Work task |
Answer these questions using the message about temporal SQL below.
1. On what date did John Gilson send it?
2. What does Gilson favor over NULL for representing a valid time that is currently valid?
3. Which title by Date and Darwen does Gilson suggest?

Supplied text Start Marker

From: John Gilson <jag_at_acm.org>
Date: Mon, 03 Mar 2003 14:18:49 GMT
Message-ID: <dvJ8a.51657$Mh3.18448697@twister.nyc.rr.com>


"Lennart Jonsson" <lelle2_at_bonetmail.com> wrote in message news:b3v7h2$1qmn64$1_at_ID-167942.news.dfncis.de...
>
> Thanx Alan, I knew I've seen references to "howto do temporal things in
> sql", before in this group, I just couldnt find them. I'll keep this one in
> a safe place ;-)

I would second the use of the latest-representable date, instead of NULL, to represent a valid time that's currently valid.

The Snodgrass book is quite good and complete. You might also be interested in the latest by Date and Darwen, "Temporal Data and the Relational Model", which you can find out more about at www.thethirdmanifesto.com.

Regards,
jag

> /Lennart
>
>
> "Alan Gutierrez" <ajglist_at_izzy.net> wrote in message
> news:slrnb65oes.rd4.ajglist_at_izzy.net...

Supplied text End Marker
Records Start Marker

Calculated properties

r²SCAN+rVV10 gives TaWMo2C4 (space group P3m1) (on the lattice of TaWMo2N4) a density of states within about 0.2 eV of the Fermi level of 0.327 states/eV per atom.
DFT (PBE) predicts that SrAl2NbO6 (space group P-3m1) has a formation energy of -2.61 eV/atom.
DFT (PBEsol) predicts that TiNbC2 (space group P4/mmm) (under biaxial strain of +1.5% in the (001) plane) has a volume of 10.8 Å³/atom.
DFT (PBEsol) predicts that Ruddlesden-Popper Sr2HfO4 (remark: doubtful) has a mean distance from the Hf site to its 6 nearest neighbours of 2.051 Å.
DFT (PBE) predicts that Mn3Ni9Ga4 (space group P4/mmm) (under biaxial strain of -1.6% in the (001) plane) has a volume of 11.9 Å³/atom.
PBE+D3(BJ) predicts that TaWSSe3 (space group P3m1) has a lattice constant a of 3.322 Å, a lattice constant c of 12.52 Å, a density of 8.799 g/cm³, a mean distance to the nearest neighbour of 2.520 Å, a shortest distance from W to its first shell of neighbours of 2.541 Å and a longest distance from W to its first shell of neighbours of 2.541 Å.
WC gives Sn4C3Ge (space group R3m) (under biaxial strain of +2.4% in the (0001) plane) a computed band gap of 0.00 eV.
When PbS (Fm-3m) is measured, the shear modulus is 34.3 GPa (isotropic-solid value), the Young's modulus is 71.5 GPa (galena), the C11 is 127 GPa (rock salt, 300 K), the C12 is 28.9 GPa (galena, 298 K) and the C44 is 25 GPa (single crystal). DFT (PBE) gives galena (lead sulfide) a shear modulus (Hill average) of 30.32 GPa, a Young's modulus (Hill average) of 76.39 GPa, an elastic constant C11 of 125.5 GPa, an elastic constant C12 of 16.78 GPa and an elastic constant C44 of 20.07 GPa.
SevenNet-l3i5 (machine-learned potential) gives BeCdSeS (space group Pmm2) a volume of 21.4 Å³/atom.
DFT (PBEsol) gives CdCoO3 (space group P4/mmm) a lattice constant a of 3.604 Å, a lattice constant c of 3.941 Å, a density of 7.114 g/cm³, a mean distance to the nearest neighbour of 1.985 Å, a shortest distance from Co to its first shell of neighbours of 1.802 Å and a longest distance from Co to its first shell of neighbours of 1.971 Å.
DFT (PBEsol) gives In2Al2PBi3 (space group Pmm2) a bulk modulus of 45 GPa.
DFT-LDA predicts that Cr3NiO6 (space group R3) (remark: not the ground state; doubtful) has a magnetic moment of 0.90 μB/atom.
rev-vdW-DF2 predicts that Hg2SeTe (space group R3m) has a bulk modulus of 39 GPa.
HSE06@PBE gives ZnGeO2 (space group C2/m) a computed smallest direct gap of 2.550 eV.
PW91 predicts that Cs2IrCl6 (cesium hexachloroiridate(IV)) (space group Fm-3m) has a computed band gap of 0.00 eV.
HSEsol gives SnSiO4 (space group Cmmm) ((010)-plane biaxial strain: +2.4%, cell clamped out of plane) a computed smallest direct gap of 3.263 eV.
PBE+U gives CsMnHfF7 (space group Cmcm) a largest spin moment on one atom of 4.700 μB.
DFT (PBE) predicts that PbCdH4 (space group P4/mmm) (at 8 GPa) has a change in volume of -11.54 %.
DFT (PBEsol) gives Ta2As3P (space group Cm) (-1% axial strain in the [001] direction) a lattice constant a of 9.201 Å, a lattice constant b of 3.338 Å, a lattice constant c of 7.620 Å, a density of 10.02 g/cm³, a mean distance to the nearest neighbour of 2.558 Å and a shortest distance from As to its first shell of neighbours of 2.407 Å.
MACE-MPA-0 (machine-learned potential) predicts that beta-silicon nitride (input structure in space group P63/m) has an energy relative to the P31c structure of -6.05 meV/atom.
PET-MAD-S 1.6 (machine-learned potential) predicts that Cu6TaNbTe8 (space group P-42m) has an elastic constant C44 of 17.59 GPa.
PET-MAD-S 1.6 (machine-learned potential) gives Ti3HfCAs3 (space group R3m) a lowest optical phonon at the zone centre (negative if imaginary) of 86.80 cm⁻¹.
DFT (PBEsol) predicts that ZrTiN2 (space group P4/mmm) (at 6 GPa) has a density of states within about 0.2 eV of the Fermi level of 0.400 states/eV per atom and a mean Fermi velocity of 7.487 10⁵ m/s.
HSE06 hybrid DFT gives Si2GeO6 (space group C2) a computed band gap of 6.50 eV.
Measurements on unstrained AlAs (zincblende, F-43m) find a smallest direct gap of 2.95 eV (300 K). GW (G0W0@PBE) gives AlAs (aluminum arsenide) (under biaxial strain of -3% in the (001) plane) a computed smallest direct gap of 2.613 eV.
DFT (PBE) gives Ni5Au8Cu2 (space group Immm) a magnetic moment of 0.03 μB/atom.
PET-OMAD-S+D3(BJ) (machine-learned potential) predicts that BaB6 (barium hexaboride) (space group Pm-3m) ((110)-plane biaxial strain: -3.6%, cell clamped out of plane) (remark: without LO-TO splitting) has a highest zone-center phonon of 1257 cm-1.
DFT-LDA predicts that RuCo2PtAl4 (space group Cmmm) (under biaxial strain of -0.5% in the (001) plane) has a computed band gap of 0.00 eV.
vdW-DF-cx predicts that ScSbSe2Te (space group R3m) (remark: doubtful: it includes the strain energy of another functional's geometry) has a formation energy of -0.86 eV/atom.
DFT (PBE) predicts that Re2S3Te (space group P3m1) has a density of states within about 0.2 eV of the Fermi level of 0.753 states/eV per atom, a spin polarisation near the Fermi level of 11.10 % and a largest spin moment on one atom of 0.416 μB.
PET-OMat-S (machine-learned potential) gives TaNbRu2 (space group P4/mmm) (-1.2% biaxial strain in the (001) plane) a volume of 16.0 Å³/atom.
In the lab, P (Cmce) shows a highest zone-centre phonon of 467 cm⁻¹ (orthorhombic A17 black phosphorus, Raman). DFT-LDA gives P (phosphorus) (space group Cmce) (remark: without LO-TO splitting) a highest zone-center phonon of 456 cm-1.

| compound | system | method | remark | result |
|---|---|---|---|---|
| a-In–Ga–Zn–O with cation ratio In:Ga:Zn = 4:1:1 | In atom (bonded to 5 O; 3.32 Å from the defect) at interstitial H (charge -1; as a hydroxyl; nearest metals In at 2.4 Å, Zn at 2.5 Å, In at 2.5 Å, In at 2.8 Å and In at 2.9 Å) | r2SCAN | such values missed their lab check, which had only other elements; a learned potential made the glass; metals trap two of the electrons, and in HSE06 such forms are almost never as stable as charge +1; includes a lasting rearrangement of the glass | quadrupole coupling C_Q of ¹¹⁵In -129 MHz; field-gradient asymmetry η 0.82 |
| O(2×2)/Ru(0001) surface with hcp-site O at 1/4 ML coverage | C atom (bonded to 3 H and N; one of 2 alike) of intact adsorbed HNMe2, adsorbed at an areal density of 0.99/nm² | r2SCAN+rVV10 | - | shortest bond length C-H 1.09 Å; longest bond length C-H 1.10 Å; bond length C-N 1.48 Å; height above the adsorbate-free surface's top heavy atom 1.8 Å |
| [Fe(H<sub>3</sub>SiO<sub>4</sub>)(H<sub>2</sub>O)<sub>5</sub>]2+ in water | octahedral, sextet, ligand bound by 1 O, protonated at O ×3; ligand, in any protonation state: silicate | B3LYP-D4/C-PCM with no outer waters | - | O-H bond length of the most positive H 0.973 Å; zero-point energy 451.2 kJ/mol; coordination number of Fe 6 |
| amorphous SiO<sub>2</sub> with 4.1 OH/nm² | Si3H8 adsorbed, A = 1.45 nm² per cell | transition-state theory on HSE06-D3(BJ)//r2SCAN+rVV10 | not checked against measurements; one patch of a glass that a learned potential made; the slab has a lower form | Arrhenius activation energy of molecular desorption (250 °C) 0.73 eV; log10 of the rate constant of molecular desorption in s⁻¹ (150 °C) 8.4; log10 of the rate constant of molecular desorption in s⁻¹ (250 °C) 10.1; log10 of the rate constant of molecular desorption in s⁻¹ (350 °C) 11.2; log10 of the rate constant of molecular desorption in s⁻¹ (450 °C) 12.0 |
| underdense amorphous InGaZnO<sub>4</sub> of density 4.75 g/cm³ | In atom (with a share of the trapped electrons; neighbours O at 2.27, 2.27, 2.29 and 2.40 Å; nearest metal Zn at 2.68 Å; 1.6 Å from the defect) at an O vacancy (charge 0; the missing O was bonded to 1 In and 3 Zn; nearest metals Zn at 1.6 Å, In at 1.6 Å, Zn at 2.3 Å, Zn at 3.0 Å and Zn at 3.1 Å) | LAK on r2SCAN geometries | such values missed their lab check, which had only other elements; a learned potential made the glass; includes a lasting rearrangement of the glass | quadrupole coupling C_Q of ¹¹⁵In -210 MHz; field-gradient asymmetry η 0.24 |
| NiSi2 | open step along [11-2] on the (111) surface, fluorite structure, unreconstructed, terrace ending in a whole Si-Ni-Si layer, one layer high, from the vicinal (021) surface with terraces 3.8 Å wide, lowest-energy edge termination in PBEsol at midway chemical potentials, whose least coordinated atom is Si with 6 neighbours, with 1 more Si atom per period than the crystal and its terraces would have | RPBE on rescaled PBEsol geometries | such dipoles came out smaller than the few measured ones | step dipole moment per period (positive if it lowers the work function) -0.212 D |
| gaseous LaMe3 | - | PBE0-D3(BJ) | - | dipole moment 4.67 D; HOMO energy -6.10 eV; calculated HOMO-LUMO gap 4.56 eV; zero-point energy 256.8 kJ/mol; standard entropy at 298 K 407 J/(mol K); harmonic wavenumber of the strongest infrared band 425 cm-1 |
| F interstitial in amorphous In-Zn-O (In:Zn = 1:2) | fluoride site at q = -1, F–In bond lengths 2.16 and 2.23 Å, Fermi level at the CBM, referenced to ½F<sub>2</sub> | r2SCAN | a learned potential made the glass; not checked against measurements; one site in one model | formation energy (charge -1) -3.06 eV |
| gas-phase reaction GaCl2(NHtBu) → GaCl2(NH2) + Me2C=CH2 | - | CCSD(T)//PBE0-D3(BJ) | not checked against measurements | reaction enthalpy at 298 K 65.2 kJ/mol |
| Hf<sub>0.5</sub>Zr<sub>0.5</sub>O<sub>2</sub> (polar orthorhombic, Pca2_1) co-doped with La on 6.25% and Ce on 3.12% of cation sites, with charge-compensating vacancies on 1.56% of the O sublattice | 0 GPa, Zr<sub>15</sub>Hf<sub>14</sub>La<sub>2</sub>CeO<sub>63</sub> quasirandom supercell, single configuration | HSE06 | - | mean static permittivity (at fixed strain) 24.8; static permittivity along the long axis a (at fixed strain) 21.2; static permittivity along b (at fixed strain) 26.1; static permittivity along the polar axis c (at fixed strain) 27.0 |
| amorphous In-Zn oxide (In:Zn = 1:3) | O atom (of those within 4 Å) whose 1s level changes most at an O vacancy holding one H (charge -1; with two electrons trapped on metals) | LAK ΔSCF on r2SCAN geometries | not checked against measurements; a learned potential made the glass; most sites may ionize in a larger cell; some sites include a lasting rearrangement of the glass; most sites are probably less stable than at charge +1 | scatter (1σ) of the core-level O 1s binding-energy shift (over 9 sites) 0.71 eV |
| amorphous Al<sub>2</sub>O<sub>3</sub> with 7.2 OH/nm² | H2 adsorbed on a full inhibitor layer of benzotriazole (bound by benzotriazole + OH* → C6H4N3* + H2O; 3.6 per nm²), 1.11 nm² periodic slab, gas held at 10 Pa | transition-state theory on HSE06-D3(BJ)//r2SCAN+rVV10 | r2SCAN+rVV10 missed its lab check on layers' densities and losses; includes a surface proton's move; one patch of a glass that a learned potential made; the slab has a lower form | log10 of the equilibrium fractional coverage by the intact molecule, ignoring reactions (250 °C) -8.0 |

[DFT (r2SCAN)] 3C-SiC (space group F-43m), +2% uniaxial strain along [110], other dimensions held: reciprocal of the direction-averaged inverse hole effective mass = 0.474 mₑ, strain-induced change in total energy = 6.001 meV/atom, uniaxial tensile stress (negative in compression) = 10.06 GPa [experimental value: unstrained SiC (3C, F-43m): hole mass = 0.45 m_e]
[DFT (r2SCAN)] ordered Cd₀.₅Zn₀.₅Te (space group P4̄m2, tetragonal): reciprocal of the direction-averaged inverse hole effective mass = 0.217 mₑ
[AM05] GeSi3 (space group P3m1), -0.8% biaxial strain in the (0001) plane: reciprocal of the direction-averaged inverse hole effective mass = 0.208 mₑ, strain-induced change in total energy = 1.800 meV/atom, average of the two in-plane principal stresses (tension taken as positive) = -1.754 GPa
[PBE+D3(BJ)] CaAl2Si2-type BaMg2As2 (space group P-3m1): reciprocal of the direction-averaged inverse hole effective mass = 0.267 mₑ
[TPSS] Ga1 N3 Sc2 (space group I4/mmm, tetragonal), on the lattice of Sc2AlN3: reciprocal of the direction-averaged inverse hole effective mass = 0.348 mₑ
[DFT (LDA)] ordered GaAs₀.₇₅P₀.₂₅ (space group P4̄3m, cubic): reciprocal of the direction-averaged inverse hole effective mass = 0.106 mₑ, formation energy referenced to the F4̄3m phases of GaAs and GaP = 4.877 meV/atom
[DFT-PBE] ordered Ge₀.₅Si₀.₅C (space group P4̄m2, tetragonal): reciprocal of the direction-averaged inverse hole effective mass = 0.413 mₑ
[DFT (r2SCAN)] SnSiO4 (space group I-4), -1.2% uniaxial strain along [001] (remark: doubtful): reciprocal of the direction-averaged inverse hole effective mass = 4.530 mₑ
[PBEsol+D3(BJ)] rhombohedral NaN₃, at 7.5 GPa: reciprocal of the direction-averaged inverse hole effective mass = 1.802 mₑ
[DFT-PBEsol] ScAlN2 (space group R3m), -0.5% uniaxial strain along [1-100] (remark: doubtful): reciprocal of the direction-averaged inverse hole effective mass = 2.186 mₑ
[WC] delafossite CuScO₂ (space group R3̄m, rhombohedral) (remark: doubtful): reciprocal of the direction-averaged inverse hole effective mass = 0.902 mₑ
[PBEsol+D3] GaAlN2 (space group P3m1), +1% biaxial strain in the (11-20) plane: reciprocal of the direction-averaged inverse hole effective mass = 0.560 mₑ
[DFT (LDA)] Ag1 Al1 O2 (space group P6₃/mmc, hexagonal): reciprocal of the direction-averaged inverse hole effective mass = 3.446 mₑ
[DFT-PBE] KTaO3 (space group Pm-3m), at 5 GPa (remark: doubtful): reciprocal of the direction-averaged inverse hole effective mass = 1.393 mₑ
[optB88-vdW] cubic AlSb, +0.75% uniaxial strain along [111]: reciprocal of the direction-averaged inverse hole effective mass = 0.162 mₑ, strain-induced change in total energy = 0.459 meV/atom, uniaxial tensile stress (negative in compression) = 0.663 GPa [experimental value: unstrained AlSb (F-43m): hole mass = 0.4 m_e (mean value)]
[AM05] C2 Hf1 Sn1 (space group P4̄m2, tetragonal): reciprocal of the direction-averaged inverse hole effective mass = 0.559 mₑ
[DFT-PBEsol] zinc-blende ZnS (space group F-43m), +0.8% biaxial strain in the (001) plane: reciprocal of the direction-averaged inverse hole effective mass = 0.352 mₑ, Voigt–Reuss–Hill shear modulus = 34.53 GPa, aggregate Young's modulus Y (VRH) = 90.23 GPa, strain-induced change in total energy = 0.425 meV/atom, VRH Poisson's ratio = 0.307 [experimental value: unstrained ZnS (sphalerite, F-43m): shear modulus = 31.5 GPa (298 K, isotropic average), Poisson's ratio = 0.29 (CVD material); unstrained ZnS (zincblende, F-43m): hole mass = 0.59 m_e (300 K), Young's modulus = 75 GPa]
[DFT-PBEsol] O4 Ta1 Tl3 (space group I4̄3m, cubic): reciprocal of the direction-averaged inverse hole effective mass = 1.408 mₑ
[mBJ] ZnSiN2 (space group R-3m), -1.6% biaxial strain in the (0001) plane: reciprocal of the direction-averaged inverse hole effective mass = 0.727 mₑ
[DFT-PBEsol] sphalerite-type CdTe, +3.6% biaxial strain in the (001) plane, other dimensions held: reciprocal of the direction-averaged inverse hole effective mass = 0.093 mₑ, strain-induced change in total energy = 22.36 meV/atom, average of the two in-plane principal stresses (tension taken as positive) = 2.719 GPa [experimental value: unstrained CdTe (F-43m): hole mass = 0.72 m_e]
[DFT-PBEsol] Al1 Ga2 Sb3 (space group I4̄m2, tetragonal): reciprocal of the direction-averaged inverse hole effective mass = 0.066 mₑ
[WC] Br1 K1 O3 (space group R3m, rhombohedral), +3.6% biaxial strain in the (0001) plane: reciprocal of the direction-averaged inverse hole effective mass = 2.781 mₑ
[DFT-PBEsol] GaAlP2 (space group P-4m2): reciprocal of the direction-averaged inverse hole effective mass = 0.269 mₑ, Voigt–Reuss–Hill shear modulus = 49.18 GPa, aggregate Young's modulus Y (VRH) = 124.0 GPa, c11 = 161.7 GPa, c12 = 34.19 GPa
[DFT-PBEsol] Cd1 Ga1 In1 Te4 (space group I4̄, tetragonal): reciprocal of the direction-averaged inverse hole effective mass = 0.174 mₑ, Voigt–Reuss–Hill shear modulus = 16.48 GPa, aggregate Young's modulus Y (VRH) = 41.65 GPa, c11 = 43.20 GPa, c12 = 23.41 GPa, c13 = 22.04 GPa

Records End Marker

Answer section |
1. Monday, March 3, 2003.
2. The latest-representable date.
3. "Temporal Data and the Relational Model".